Although the new executive order does not require federal agencies to include project labor agreement provisions in all bid proposals for covered federal construction projects, it will likely result in the proliferation of project labor agreements on such projects. Although the majority of construction firms in the United States are nonunion, they will have no choice but to participate in a project labor agreement with one or more unions if they wish to work on a federal construction project for which the contracting agency has mandated such an agreement. Participation in the project labor agreement means that one or more unions will be representing the construction firm’s employees on the project, and the terms and conditions of employment for those employees will be dictated by the agreement. Thus, the construction firm will generally lose the right to make unilateral changes to the terms and conditions of employment of the employees working on the project, and discharge decisions relating to those employees will ordinarily be subject to challenge under a grievance and arbitration procedure. Construction firms may also face restrictions on the hiring of employees for the project, as project labor agreements may require the use of union hiring halls or require union-certified craft credentials for certain positions. Although project labor agreements provide some predictability about labor costs, those costs are likely to be significantly higher than they would be in the absence of a collective bargaining agreement.

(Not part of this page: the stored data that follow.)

Formula & Space group & Case & Functional & Remark & Result \\
\hline
diamond cubic Si & #227 & N-N pair (N$_\text{i}$–N$_\text{i}$), charge 0, C2h symmetry, local vibrational mode: the 6th highest of 8, mostly of atoms other than the defect's N and N & r2SCAN & - & kinetic energy fraction of the mode localised on the largest contributor of the 4 Si neighbours at 1.73 Å from the defect N 0.22; 2nd largest fractional contribution to the mode kinetic energy among the 4 Si neighbours 1.73 Å away from the N of the defect 0.22; 3rd highest kinetic energy distribution (KED) fraction among the 4 silicon atoms 1.73 Å from the defect's nitrogen 0.19; fraction of the mode's kinetic energy on a Si atom 1.73 Å from the defect's N atom (4th largest fraction among 4 such atoms) 0.19; squared amplitude of the normalized mass-weighted eigenvector on a nearby Si atom (larger value of 2 such atoms) 0.03; fractional contribution of a nearby silicon atom to the kinetic energy of the mode (lesser of 2 such contributions) 0.03 \\
alpha-quartz SiO$_{2}$ & #154 & Na-C pair (Na$_\text{i}$–C$_\text{Si}$), charge +1, C1 symmetry, local vibrational mode: the 3rd highest of 5, in a phonon gap & r2SCAN & - & fraction of the mode's kinetic energy on one O atom 1.37 Å from the defect C atom 0.03; tilt of the defect C atom's oscillation direction away from the c-axis 63 degrees \\
beta-Ga$_{2}$O$_{3}$ & - & H-In pair (H$_\text{i}$–In$_\text{Ga}$), charge +1, at a 6-fold site of Ga, C1 symmetry, local vibrational mode: the highest of 3, mainly a stretch of O-H & r2SCAN & - & fraction of the mode's kinetic energy localized on the defect's H atom 0.94; fraction of the mode's kinetic energy on one O atom 1.00 Å from the defect H atom 0.06 \\
ordered Hf$_{0.5}$Zr$_{0.5}$O$_{2}$ & #7 & H-Al pair (H$_\text{i}$–Al$_\text{Hf}$), polar orthorhombic phase, Hf and Zr in alternate (001) planes, charge 0, C1 symmetry, local vibrational mode: the highest of 2, mainly a stretch of O-H & r2SCAN & - & fraction of the mode's kinetic energy localized on the defect's H atom 0.94; fraction of the mode's kinetic energy on one O atom 0.98 Å from the defect H atom 0.06 \\
ZnGaInO$_{4}$ & #10 & O-Al pair (O$_\text{i}$–Al$_\text{Zn}$), Ga and Zn ordered in rows, charge +1, C1 symmetry, local vibrational mode: the 4th highest of 4, mostly of atoms other than the defect's O and Al & r2SCAN & may lie within the host's longitudinal optical band & KE(O)/KE(mode) for O at 1.82 Å from defect Al (higher ratio of 2 such atoms) 0.20; fraction of the mode's kinetic energy on a nearby O atom (largest contribution among 4 such atoms) 0.09; mode kinetic energy fraction on the 2nd-largest contributor of 4 nearby O atoms 0.08; mode kinetic energy fraction on the 3rd-largest contributor of 4 nearby O atoms 0.07; fraction of the mode's kinetic energy localized on the defect's Al atom 0.07; fractional contribution to the kinetic energy of the mode from one oxygen atom located 1.45 Å from the defect oxygen 0.04 \\
monoclinic HfO2 & P21/c & Ba on Hf's site next to N on O's site, charge -1, at a 3-fold site of O, C1 symmetry, local vibrational mode: the only one, mainly a stretch of O-N & r2SCAN & - & fraction of the mode's kinetic energy localized on the defect's N atom 0.63; fraction of the mode's kinetic energy on one O atom 1.50 Å from the defect N atom 0.31 \\
α-Al2O3 & R-3c & C on Al's site next to interstitial O, charge -3, C1 symmetry, local vibrational mode: the highest of 3, shared by the defect's O and C & r2SCAN & - & fraction of the mode's kinetic energy localized on the defect's C atom 0.61; fraction of the mode's kinetic energy localized on the defect's O atom 0.35; tilt of the defect C atom's oscillation direction away from the c-axis 84 degrees \\
beta-Si$_{3}$N$_{4}$ & - & C on the Si site (C$_\text{Si}$), charge -2, C1 symmetry, local vibrational mode: the 2nd highest of 2 found about its light atoms, in a phonon gap & r2SCAN & the defect has a further local mode, which wasn't calculated; may lie within the host's longitudinal optical band & fraction of the mode's kinetic energy localized on the defect's C atom 0.24; KE(N)/KE(mode) for N at 1.51 Å from defect C (higher ratio of 2 such atoms) 0.16; fraction of the mode's kinetic energy on one N atom 1.53 Å from the defect C atom 0.12; squared amplitude of the normalized mass-weighted eigenvector on a nearby Si atom (larger value of 2 such atoms) 0.09; fraction of the mode's kinetic energy on a nearby N atom 0.07; fractional contribution of a nearby silicon atom to the kinetic energy of the mode (lesser of 2 such contributions) 0.07 \\
hexagonal GaN & - & N interstitial (N$_\text{i}$), charge -1, Cs symmetry, local vibrational mode: the 5th highest of 5, in a phonon gap & r2SCAN & - & fraction of the mode's kinetic energy localized on the defect's N atom 0.47; fraction of the mode's kinetic energy on a nearby Ga atom 0.17; fraction of the mode's kinetic energy on a Ga atom 1.84 Å from the defect's N atom (larger fraction of 2 such atoms) 0.06; lesser of the fractional contributions to the mode kinetic energy from the 2 Ga neighbours 1.84 Å away from the N of the defect 0.06; fractional contribution to the kinetic energy of the mode from one nitrogen atom located 1.45 Å from the defect nitrogen 0.03; tilt of the defect N atom's oscillation direction away from the c-axis 19 degrees \\
bixbyite In$_{2}$O$_{3}$ & #206 & N-F pair (N$_\text{O}$–F$_\text{O}$), charge 0, C1 symmetry, local vibrational mode: the only one & r2SCAN & - & fraction of the mode's kinetic energy localized on the defect's N atom 0.81; angle of the mode eigenvector to a ⟨100⟩ axis at the defect's nitrogen atom 23 degrees \\
monoclinic ZrO$_{2}$ & #14 & C-C pair (C$_\text{O}$–C$_\text{O}$), charge +2, at a 3-fold site of O, C1 symmetry, local vibrational mode: the only one, mainly a stretch of C-C & r2SCAN & the structure may be metastable in r2SCAN & fractional contribution to the mode's kinetic energy from the defect's other carbon atom 0.50; proportion of the vibrational mode's kinetic energy carried by one atom of the defect's carbon pair 0.50 \\
4H-SiC & P63mc & Ti on Si's site next to interstitial C, 4H polytype, charge +2, Cs symmetry, local vibrational mode: the 2nd highest of 2, mainly a stretch of Si-C, in a phonon gap & r2SCAN & - & fraction of the mode's kinetic energy localized on the defect's C atom 0.40; fractional contribution to the mode kinetic energy from a Si neighbour 1.88 Å away from the C of the defect 0.21; squared amplitude of the normalized mass-weighted eigenvector on a nearby C atom (larger value of 2 such atoms) 0.10; fractional contribution of a nearby carbon atom to the kinetic energy of the mode (lesser of 2 such contributions) 0.06; modal kinetic energy fraction (one C at 1.27 Å from the defect C) 0.03; tilt of the defect C atom's oscillation direction away from the c-axis 45 degrees \\
2H-WSe$_{2}$ & - & Nb-N pair (Nb$_\text{W}$–N$_\text{Se}$), 2H polytype, at the measured lattice, charge 0, Cs symmetry, local vibrational mode: the 2nd highest of 3, mainly a stretch of Nb-N & r2SCAN & - & fraction of the mode's kinetic energy localized on the defect's N atom 0.92; fractional contribution to the mode kinetic energy from a Nb neighbour 2.02 Å away from the N of the defect 0.06; tilt of the defect N atom's oscillation direction away from the c-axis 50 degrees \\
zinc-blende Si$_{0.5}$Ge$_{0.5}$ & - & C in an interstitial position (C$_\text{i}$), an ordered alloy, charge -1, Cs symmetry, local vibrational mode: the highest of 3 & r2SCAN & - & fraction of the mode's kinetic energy localized on the defect's C atom 0.83; fractional contribution to the mode kinetic energy from a Si neighbour 1.77 Å away from the C of the defect 0.09; fractional contribution to the mode kinetic energy from a Si neighbour 1.78 Å away from the C of the defect 0.08; angle of the mode eigenvector to a ⟨110⟩ axis at the defect's carbon atom 6 degrees \\
diamond-cubic Ge & - & Si-N pair (Si$_\text{Ge}$–N$_\text{Ge}$), at the measured lattice, charge 0, Cs symmetry, local vibrational mode: the 5th highest of 5 & r2SCAN & - & fraction of the mode's kinetic energy localized on the defect's Si atom 0.54; fraction of the mode's kinetic energy localized on the defect's N atom 0.16; fractional contribution to the mode kinetic energy from a Ge neighbour 2.01 Å away from the N of the defect 0.09; fractional contribution to the mode kinetic energy from a Ge neighbour 2.00 Å away from the N of the defect 0.08; fraction of the mode's kinetic energy on a Ge atom 2.50 Å from the defect's Si atom (larger fraction of 2 such atoms) 0.04; lesser of the fractional contributions to the mode kinetic energy from the 2 Ge neighbours 2.50 Å away from the Si of the defect 0.03 \\
periclase (MgO) & - & H-H pair (H$_\text{i}$–H$_\text{i}$), charge 0, C3v symmetry, local vibrational mode: the 2nd highest of 4, a hindered rotation of H2, far from harmonic, 2-fold degenerate & r2SCAN & the structure may be metastable in r2SCAN; the structure changed as it relaxed & fractional contribution to the mode's kinetic energy from the defect's other hydrogen atom 0.78; proportion of the vibrational mode's kinetic energy carried by one atom of the defect's hydrogen pair 0.21 \\
zinc-blende InP & F-43m & C on P's site next to S on P's site, charge 0, Cs symmetry, local vibrational mode: the 3rd highest of 3, mainly a stretch of In-C & r2SCAN & - & fraction of the mode's kinetic energy localized on the defect's C atom 0.95; fraction of the mode's kinetic energy on one In atom 2.25 Å from the defect C atom 0.03; angle of the mode eigenvector to a ⟨111⟩ axis at the defect's carbon atom 8 degrees \\
wurtzite ZnO & P63mc & Si on Zn's site, charge +2, C3v symmetry, local vibrational mode: the highest of 3, 2-fold degenerate & r2SCAN & - & fraction of the mode's kinetic energy localized on the defect's Si atom 0.45; highest single-atom kinetic energy fraction of the mode among 3 O neighbors at 1.66 Å from the defect Si atom 0.17; fraction of the mode's kinetic energy on an O atom 1.66 Å from the defect's Si (2nd largest fraction among 3 such atoms) 0.17; mode kinetic energy fraction on O at 1.66 Å from the defect Si atom (3rd highest value among 3 such neighbors) 0.17 \\
ZrSiO4 & I41/amd & F on O's site next to interstitial H, charge -1, C1 symmetry, local vibrational mode: the 4th highest of 4, in a phonon gap & r2SCAN & - & squared amplitude of the normalized mass-weighted eigenvector on a nearby O atom (larger value of 2 such atoms) 0.28; fraction of the mode's kinetic energy localized on the defect's H atom 0.24; fractional contribution to the mode kinetic energy from a Si neighbour 1.46 Å away from the H of the defect 0.18; fractional contribution of a nearby oxygen atom to the kinetic energy of the mode (lesser of 2 such contributions) 0.17; tilt of the defect H atom's oscillation direction away from the c-axis 34 degrees \\
zinc-blende GaAs & F-43m & Si on As's site next to interstitial H, charge 0, nearly C3v symmetry, local vibrational mode: the 6th highest of 6, shared by the defect's H and Si & r2SCAN & - & fraction of the mode's kinetic energy localized on the defect's H atom 0.40; fractional contribution to the mode kinetic energy from a Ga neighbour 1.70 Å away from the H of the defect 0.14; fraction of the mode's kinetic energy localized on the defect's Si atom 0.13; fraction of the mode's kinetic energy on a nearby As atom (largest contribution among 3 such atoms) 0.10; kinetic energy fraction of the mode localised on the largest contributor of the 3 Ga neighbours at 2.37 Å from the defect Si 0.04; 2nd largest fractional contribution to the mode kinetic energy among the 3 Ga neighbours 2.37 Å away from the Si of the defect 0.03 \\
zinc-blende AlAs & - & H in an interstitial position (H$_\text{i}$), charge +1, Cs but nearly C3v symmetry, local vibrational mode: the 5th highest of 6, a bend or wag of H across its bonds to As and Al, in a phonon gap & r2SCAN & - & fraction of the mode's kinetic energy localized on the defect's H atom 0.64; squared amplitude of the normalized mass-weighted eigenvector on a nearby Al atom (larger value of 2 such atoms) 0.05; fractional contribution of a nearby aluminum atom to the kinetic energy of the mode (lesser of 2 such contributions) 0.02; fraction of the mode's kinetic energy on one Al atom 1.82 Å from the defect H atom 0.02; angle of the mode eigenvector to a ⟨110⟩ axis at the defect's hydrogen atom 15 degrees \\
HfSiO4 & I41/amd & vacancy of O next to interstitial H, charge -1, C1 symmetry, local vibrational mode: the 2nd highest of 2 & r2SCAN & may lie within the host's longitudinal optical band & fraction of the mode's kinetic energy localized on the defect's H atom 0.77; fraction of the mode's kinetic energy on one O atom 2.17 Å from the defect H atom 0.11; tilt of the defect H atom's oscillation direction away from the c-axis 33 degrees \\
2H-MoS2 & P63/mmc & interstitial H next to interstitial H, 2H polytype, at the measured lattice, charge 0, Ci symmetry, local vibrational mode: the 3rd highest of 4, mainly a rattling of the whole H2 molecule & r2SCAN & - & proportion of the vibrational mode's kinetic energy carried by one atom of the defect's hydrogen pair 0.45; fractional contribution to the mode's kinetic energy from the defect's other hydrogen atom 0.45; angle between the c axis and the displacement of the other of the two H atoms in the defect 86 degrees \\
C & Fd-3m & interstitial C next to interstitial C, charge +1, C2h symmetry, local vibrational mode: the highest of 5 found about its light atoms, shared by the defect's C and C & r2SCAN & the defect has a further local mode, which wasn't calculated & proportion of the vibrational mode's kinetic energy carried by one atom of the defect's carbon pair 0.31; fractional contribution to the mode's kinetic energy from the defect's other carbon atom 0.31; weight in the mode's kinetic energy distribution (KED) of a single C at 1.33 Å from the defect C, highest of 4 such atoms 0.09; proportion of the mode's vibrational kinetic energy localised on one C neighbour 1.33 Å from the C of the defect (2nd highest of 4 such neighbours) 0.09; fraction of the mode's kinetic energy on one C atom 1.33 Å from the defect C (3rd largest among 4 such atoms) 0.09; weight in the mode's kinetic energy distribution (KED) of a single C at 1.33 Å from the defect C, 4th highest of 4 such atoms 0.09 \\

In addition to their direct impact on working conditions for the project to which they apply, project labor agreements give unions enhanced opportunities to sell their message to employees, thus giving unions a foothold in a construction firm’s organization that may lead to union-organizing activities at other projects on which the firm is engaged. Employers should therefore carefully consider the broader ramifications of a project labor agreement before committing to it. As the market for construction services tightens in the present economy, many construction firms will be faced with the difficult choice between bidding on a federal construction project that comes with a project labor agreement or foregoing that opportunity at a time when other options may be limited.